• **Reading text**
····················

Make a new record that has a deep-copied version of the current state.

This is useful for a long running procedure that creates a common dataset for many other stages, so that it can be replicated across multiple argsets without having to recompute for each argset.

Note that state is really the only thing transferred to the new record, the stage and inputs/outputs lists will be empty.

Also note that the current record will be added to the input_records of the new record, since it may draw on data in its state.

Parameters

args – The new ExperimentArgs argset to apply to the new record. Leave as None to retain the same args as the current record.
add_to_manager – Whether to automatically add this record to the current manager or not.

manager: The ArtifactManager associated with this record.

output: The returned value from the last stage that was run with this record.

report(reportable: curifactory.reporting.Reportable)

Add a reportable associated with this record, this will get added to the experiment run output report.

Parameters: reportable (Reportable) – The reportable to render on the final experiment report.

set_aggregate(aggregate_records): Mark this record as starting with an aggregate stage, meaning the hash of all cached outputs produced within this record need to reflect the combo hash of all records going into it.

····················

• **Task goal**
Use the documentation on records to answer these questions.
(a) Which lists will be empty in the new record?
(b) What value should args be left as to keep the same args as the current record?
(c) To what does a reportable get added when it is associated with the record?

• **Supplied information**
····················

At the PW91 level, orthorhombic SnSi2Ge3 in Cmc2_1, #36 (remark: doubtful: it includes the strain energy of another functional's geometry) shows an energy of mixing from SiGe and SnGe in the P63mc structure of 10.52 meV/atom.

····················

• **Answer section**
(a) The stage and inputs/outputs lists.
(b) None.
(c) The experiment run output report.